The ransom note is so strange that for many people it’s impossible to get around the sheer improbability of anyone writing it at all. After all, what purpose could it serve an intruder to linger in the house after the crime, taking their time to write multiple drafts of a note, for a kidnapping that had not taken place?
One argument against this is that the intruder could have written the note before the crime.

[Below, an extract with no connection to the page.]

Simulation summary

PBE+rVV10L predicts that HfO$_6$Pb$_2$Ti in P4/mmm has a computed smallest direct gap of 1.630 eV.
WC predicts that O$_{10}$Ta$_3$V in Amm2 has a computed smallest direct gap of 1.998 eV.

The Ramseys were away for hours at a Christmas party that evening, which gave a potential predator hours to enter the house, familiarize themselves with the home’s layout, and play around with creative writing exercises while waiting for the family to return and settle in for the night.
But the question of motive — why? — seems to lead, for most people, away from an intruder and straight back to a Ramsey: The note is so fantastical that the most glaringly obvious conclusion is that it was written by someone who was desperate to divert attention away from the home and away from the family.

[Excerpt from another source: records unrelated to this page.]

First-principles data

r2SCAN meta-GGA predicts that RuSi4P4 (space group P1) (at 600 K) has a cubic forces at classical thermal displacements percent of harmonic of 18, a four phonon percent of heat carrying phonons scattering of 5 and a tunnelling percent of conductivity of 1.
HSE06 + SOC predicts that holes in AgInTeS (space group Cc) has a highest power factor over relaxation time (300 K) of 7.5 ×10¹⁰ W/(m K² s), a highest power factor over relaxation time (600 K) of 22 ×10¹⁰ W/(m K² s) and a highest power factor over relaxation time (900 K) of 34 ×10¹⁰ W/(m K² s).
r2SCAN + SOC gives holes in LBO (LiB3O5) (space group Pna21) (remark: The holes are so heavy that they may hop rather than move in bands, which the calculation assumes) a Seebeck coefficient at 300 K (doping 1e+18 per cm³) of 701 μV/K, a Seebeck coefficient at 300 K (doping 1e+19 per cm³) of 503 μV/K, a Seebeck coefficient at 300 K (doping 1e+20 per cm³) of 306 μV/K and a Seebeck coefficient at 300 K (doping 1e+21 per cm³) of 122 μV/K.
HSE06 + SOC predicts that hole-type charge carriers in Al1 Ga2 Sb3 (space group I-4m2, no. 119) has a Seebeck coefficient at 600 K (doping 1e+18 per cm³) of 499 μV/K, a Seebeck coefficient at 600 K (doping 1e+19 per cm³) of 304 μV/K and a Seebeck coefficient at 600 K (doping 1e+20 per cm³) of 135 μV/K.
r2SCAN+U predicts that Ni1 O3 Pt1 (space group R-3, no. 148) (calculated at 600 K) has a cubic forces at classical thermal displacements percent of harmonic of 17, a four phonon percent of heat carrying phonons scattering of 9 and a tunnelling percent of conductivity of 2.
r2SCAN+rVV10 predicts that AuSbTe (space group C2/c) has a rms displacement along one axis at 298 K (Au) of 0.110 Å, a rms displacement along one axis at 298 K (Sb) of 0.106 Å and a rms displacement along one axis at 298 K (Te) of 0.102 Å.
HSE06 + SOC gives n-type carriers in Bi1 O6 Sb1 Sr1 (space group P-31c, no. 163) a Seebeck coefficient at 600 K (doping 1e+18 per cm³) of -493 μV/K, a Seebeck coefficient at 600 K (doping 1e+19 per cm³) of -298 μV/K and a Seebeck coefficient at 600 K (doping 1e+20 per cm³) of -128 μV/K.
r2SCAN meta-GGA gives K<sub>2</sub>(HCO<sub>3</sub>)F·H<sub>2</sub>O (space group P2<sub>1</sub>/m, no. 11) a vibrational free energy (50 K) of 141 meV/atom, a vibrational free energy (100 K) of 139 meV/atom, a vibrational free energy (200 K) of 127 meV/atom, a vibrational free energy (298 K) of 109 meV/atom, a vibrational free energy (600 K) of 25 meV/atom and a vibrational free energy (1000 K) of -131 meV/atom.
r2SCAN+U+rVV10 gives dichromium pentoxide (space group Pmmn, no. 59) (calculated at 300 K) a frequency below which heat is carried in 100 nm grains (50%) of 98 cm-1 and a frequency below which heat is carried in 100 nm grains (90%) of 385 cm-1.
r2SCAN + SOC gives hole-type charge carriers in half-Heusler titanium cobalt antimonide (remark: The undoped crystal's own electrons and holes change the coefficient by 10 μV/K or more up to 10¹⁸ per cm³ at 900 K, and the second set's often at heavier doping and lower temperature too. Those values hang on the gap, and on giving electrons and holes the same relaxation time. HSE06 gives these bands a gap of 1.40 eV) a Seebeck coefficient at 600 K (doping 1e+18 per cm³) of 828 μV/K, a Seebeck coefficient at 600 K (doping 1e+19 per cm³) of 630 μV/K, a Seebeck coefficient at 600 K (doping 1e+20 per cm³) of 434 μV/K and a Seebeck coefficient at 600 K (doping 1e+21 per cm³) of 248 μV/K.
r2SCAN meta-GGA predicts that CdZr4(PO4)6 (space group R-3) has a rms displacement at 298 K (Cd, c) of 0.071 Å, a rms displacement at 298 K (Cd, perpendicular to c) of 0.131 Å, a rms displacement at 298 K (Zr, c) of 0.068 Å, a rms displacement at 298 K (Zr, perpendicular to c) of 0.070 Å, a rms displacement at 298 K (P, c) of 0.082 Å and a rms displacement at 298 K (P, perpendicular to c) of 0.071 Å.
r2SCAN+rVV10 predicts that K2MnSe2 (space group Ibam) (at 300 K) has a frequency below which heat is carried (50%) of 33 cm-1 and a frequency below which heat is carried (90%) of 97 cm-1.
HSE06 + SOC predicts that holes in Tl2SiS3 (space group P-1) has a Seebeck coefficient at 300 K (doping 1e+18 per cm³) of 590 μV/K, a Seebeck coefficient at 300 K (doping 1e+19 per cm³) of 392 μV/K, a Seebeck coefficient at 300 K (doping 1e+20 per cm³) of 201 μV/K and a Seebeck coefficient at 300 K (doping 1e+21 per cm³) of 54 μV/K.
r2SCAN+rVV10 gives CsTlI4 (space group P21/c) a mean phonon frequency (Cs) of 38 cm-1, a mean phonon frequency (Tl) of 80 cm-1 and a mean phonon frequency (I) of 65 cm-1.
r2SCAN meta-GGA gives O7 Ru1 Y3 (space group C222<sub>1</sub>, no. 20) a rms displacement along one axis at 298 K (Y) of 0.073 Å, a rms displacement along one axis at 298 K (Ru) of 0.055 Å and a rms displacement along one axis at 298 K (O) of 0.087 Å.
r2SCAN + SOC predicts that electrons in SbB2O4F (space group P32) has a Seebeck coefficient at 300 K (doping 1e+18 per cm³) of -668 μV/K, a Seebeck coefficient at 300 K (doping 1e+19 per cm³) of -470 μV/K, a Seebeck coefficient at 300 K (doping 1e+20 per cm³) of -274 μV/K and a Seebeck coefficient at 300 K (doping 1e+21 per cm³) of -99 μV/K.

For a while, if that was the motivation, it worked: Boulder police assembled at the house but then left without securing it as a crime scene, leaving only one officer there throughout the day until JonBenét’s body was ultimately found by her father in the basement.
Yet if this was really a cover-up by the family, the question of motive still remains: Why would the family leave (or place) JonBenét’s body in the basement if they wanted the police to think she’d been abducted? Why write such an elaborate ransom note or ask for such a specifically incriminating amount? Either way you look at it, the ransom note just doesn’t make sense.

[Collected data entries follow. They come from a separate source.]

Computed values

Compound	Space group	System	Functional	Remark	Result	experiment
K3CaB2O6	C2/m, monoclinic	-	r²SCAN	-	bulk elastic modulus 43 GPa	-
V13RaO18	P1, triclinic	gap: own, wavelength: 227, thickness: 500	r2SCAN+U with independent particles and r2SCAN+U's gap, at long wavelengths	-	long-wavelength refractive index (IPA) 3.02; independent-particle birefringence Δn in the long-wavelength limit 0.802	-
SnHfSc	P63/mmc, hexagonal	-	r²SCAN	-	maximum atomic magnetic moment μ_max 0.26 Bohr magnetons; saturation magnetisation μ_0M_s 0.11 T; magnitude of the spin polarisation P at the Fermi energy 17 %; energy by which FM order is favored over the best competing order 4 meV per magnetic atom	-
Sc2CaTe4 (10-1)	P2/m, monoclinic	-	r2SCAN+rVV10	may be polar	surface formation energy 0.58 J/m²	-
Pd5HoAs	P4/mmm, tetragonal	-	r²SCAN	-	bulk elastic modulus 149 GPa	-
rock salt holmium monosulfide	-	-	PBEsol with the coupling to phonons	-	Sommerfeld coefficient 3.18 mJ/(mol K²)	-
Ir5V	P4/mmm, tetragonal	-	r²SCAN	-	ΔH_f -0.34 eV atom⁻¹	-
DyAl3(BO3)4 (dysprosium aluminium borate)	R32, rhombohedral	(10-10) facet	r²SCAN	-	surface formation energy 1.72 J/m²	-
NbCaO3	Pnma, orthorhombic	-	linear response in r2SCAN	-	electron-phonon interaction constant λ 0.35	-
monoclinic niobium(IV) telluride	-	-	vdW-DF3-opt2	-	ΔH_f -0.46 eV atom⁻¹	-
ordered Ga0.2Al0.8Sb	Imm2, orthorhombic	-	r²SCAN	-	lattice thermal conductivity along the most conductive direction at 300 K (BTE, r2SCAN) 43.37 W/m·K; lattice thermal conductivity enhancement on isotopic purification at 300 K (r2SCAN) 2.22 %	-
TiAg3Te4	Cmmm, orthorhombic	-	r2SCAN+rVV10, with independent particles	-	thin-film extinction coefficient (k) at λ = 365 nm 1.99; film n at 365 nm 2.50	-
tetragonal silver indium diselenide	-	-	Boltzmann equation in r2SCAN	-	wave-like tunneling fraction of the lattice thermal conductivity at 300 K from the Boltzmann transport equation with r2SCAN 13.56 %; κ_L anisotropy (max/min) at 300 K from the r²SCAN phonon BTE 1.05; r2SCAN BTE phonon thermal conductivity κ_ph in the direction of poorest heat conduction at 300 K 0.80 W/m·K; mean fractional phonon linewidth at T = 300 K from r²SCAN Boltzmann transport calculations 6.37 %; direction-averaged lattice contribution to the thermal conductivity at 300 K from Boltzmann transport theory at the r2SCAN level 0.82 W/m·K; r²SCAN κ_l,avg at T = 300 K and grain size d = 20 nm 0.463 W/m·K	thermal conductivity = 3 W/(m K) (chalcopyrite, 300 K)
ReBa2NaO6	I4/m, tetragonal	-	r²SCAN	-	volume per atom 14.3 Å³ per atom	ReBa2NaO6 (Fm-3m): volume = 14.18 Å³/atom (diffraction)
SnHf3C	Cmcm, orthorhombic	-	GGA-PBEsol	-	bulk elastic modulus 146 GPa	-
Mg6GeO8	Fm-3m, cubic	temperature: 300	HSE	-	lattice contribution to the thermal conductivity at 300 K, maximum over all directions (Boltzmann transport, HSE06) 13.79 W/m·K; isotopically pure mean κ_L at 300 K (HSE06, BTE) 14.15 W/m·K; four-phonon scattering rate normalized to the total rate for heat-carrying phonons at 300 K (BTE at the HSE06 level) 3.3 %; cutoff MFP giving half of the total lattice thermal conductivity at 300 K by the BTE with the HSE06 hybrid functional 49.2 nm; κ_lat (a axis, 300 K, HSE06 BTE) 13.79 W/m·K; κ_L along b at 300 K (BTE, HSE06) 13.79 W/m·K	-
ZnSiAsP	I212121	(011) surface	r2SCAN+rVV10	-	surface formation energy 1.07 J/m²	-
GaZnAgS3	Cm, monoclinic	-	HSE	-	volume per atom 21.2 Å³ per atom	-
SnMgSr	Pnma, orthorhombic	-	r²SCAN	-	net magnetic moment μ 0.00 μ_B/atom	-
VCaO2	R-3m, rhombohedral	-	r2SCAN+U	-	stabilisation energy of non-collinear magnetic order with respect to the lowest-energy collinear order 6.9 meV per magnetic atom; noncollinear stabilization energy with the crystal structure held fixed 13.9 meV per magnetic atom; energy lowering from the most stable planar or collinear to a non-coplanar spin structure 0.0 meV per magnetic atom; energy gain ΔE of the lowest spin order identified, collinear or noncollinear, vs. the candidate's own order 6.9 meV per magnetic atom; angle between the nearest non-collinear spins 120 degrees; net magnetic moment per magnetic atom with unconstrained spin directions 0.00 Bohr magnetons	-
lanthanum zirconium oxide pyrochlore	-	-	r2SCANh	-	electronic contribution to the dielectric constant 4.25; lowest optical phonon frequency ω_opt(Γ) 55 cm-1; wavenumber of the highest vibrational mode at the Brillouin zone center with TO–LO splitting 747 cm-1	-
Cs2Te (caesium telluride)	Pnma, orthorhombic	-	HSE	-	computed E_g^dir 2.71 eV	band gap = 3.3 eV
ordered Hf0.5Ti0.5W2	F-43m, cubic	-	r2SCAN, with independent particles	-	thin-film extinction coefficient (k) at λ = 193 nm 2.68; film n at 193 nm 1.61; thickness for OD 3 at 193 nm 40 nm	-
MgTeO4	P21/c	-	r²SCAN	-	ΔH_f -1.77 eV atom⁻¹	-
AgCaSb	Pnma, orthorhombic	-	r²SCAN	-	shear modulus μ 28 GPa; Young's modulus 72 GPa	-
ZrSbO4	P-1, triclinic	-	r²SCAN	-	net magnetic moment μ 0.00 μ_B/atom	-
scheelite hafnium germanate	-	gap: HSE06, wavelength: 589, thickness: 500	r2SCAN+rVV10 with independent particles and HSE06's gap, at 589 nm	-	sub-direct-gap refractive index n(589 nm) 2.03; refractive-index anisotropy Δn at 589 nm (when below the direct energy gap) 0.050	-
PbFCl-type lanthanum fluoroselenide	P4/nmm, tetragonal	wavelength: 193, thickness: 2000, diameter: 50, bias: 3, gap: HSE06, bands: semilocal	a photodiode's simulation (drift-diffusion, with HSE06's gap and AMSET on r2SCAN's bands)	-	bandwidth (BW) as a photodiode 1.48 GHz; QE (λ = 193 nm) 100 %; bandwidth × quantum efficiency 1.48 GHz; saturation current density J_sat 111.2 A/cm²	-
ZrHfC	Imma, orthorhombic	spin-orbit: if heavy	Ziman's formula (on r2SCAN's electron-phonon coupling, with PBEsol's spin-orbit correction)	-	temperature coefficient of resistivity (TCR) due to electron-phonon scattering at 300 K 0.409 % per K	-
ZnSn(BO3)2	R-3	-	harmonic phonons in HSE06 (as a correction to r2SCAN's)	-	HSE06 mean phonon frequency ⟨ω⟩ 540 cm-1; ZPE (HSE06) 100.5 meV/atom; HSE06-calculated lowest vibrational frequency among modes that double the unit cell (negative for an unstable mode) 85 cm-1; maximum phonon frequency (HSE06) 1420 cm-1	-
UCr2O6	P-31m, trigonal	-	r2SCAN+U	-	ΔH_f -2.83 eV atom⁻¹	-
Cu3IrMg2 (11-23)	R-3m, rhombohedral	-	r²SCAN	-	surface formation energy 1.57 J/m²	-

For most people, there’s only one way to read the ransom note: Patsy wrote it. What else could it be?
One alternate way for us to think about this ransom note comes to us via The Consult, a recent podcast hosted by former members of the FBI’s Behavioral Analysis Unit, of Mindhunter fame. We know criminal profiling is as pseudoscientific as every other cool-but-actually-junk forensic tool, so we have to take this analysis with many grains of salt. But in their two-part series studying the ransom note earlier this year, host Julia Cowley and her guest Robert Drew made interesting observations about the mindset of the letter writer — by honing in on the fact that they were really into movies about abduction.
That sounds like an obvious point, but the profilers used it to make a salient point about the kind of person who could commit this crime. Every film referenced in the note involves a villain who, at the moment he’s making ransom demands, fully has the upper hand over the hero. He’s not only calling the shots, but doing so gleefully and maliciously, exactly as the letter writer may be attempting to do with John. The former FBI profilers argue that the letter is a fantasy of having control over someone rich and powerful — that it’s not an anomaly, but rather an extension of a crime scene created by a sadistic child abuser.
This isn’t the only way to read the note, of course, but it’s a reasonable way to think about how the note fits into an intruder scenario. And given the resurgence of interest in the case, maybe this truly bizarre piece of evidence will finally start making some sense.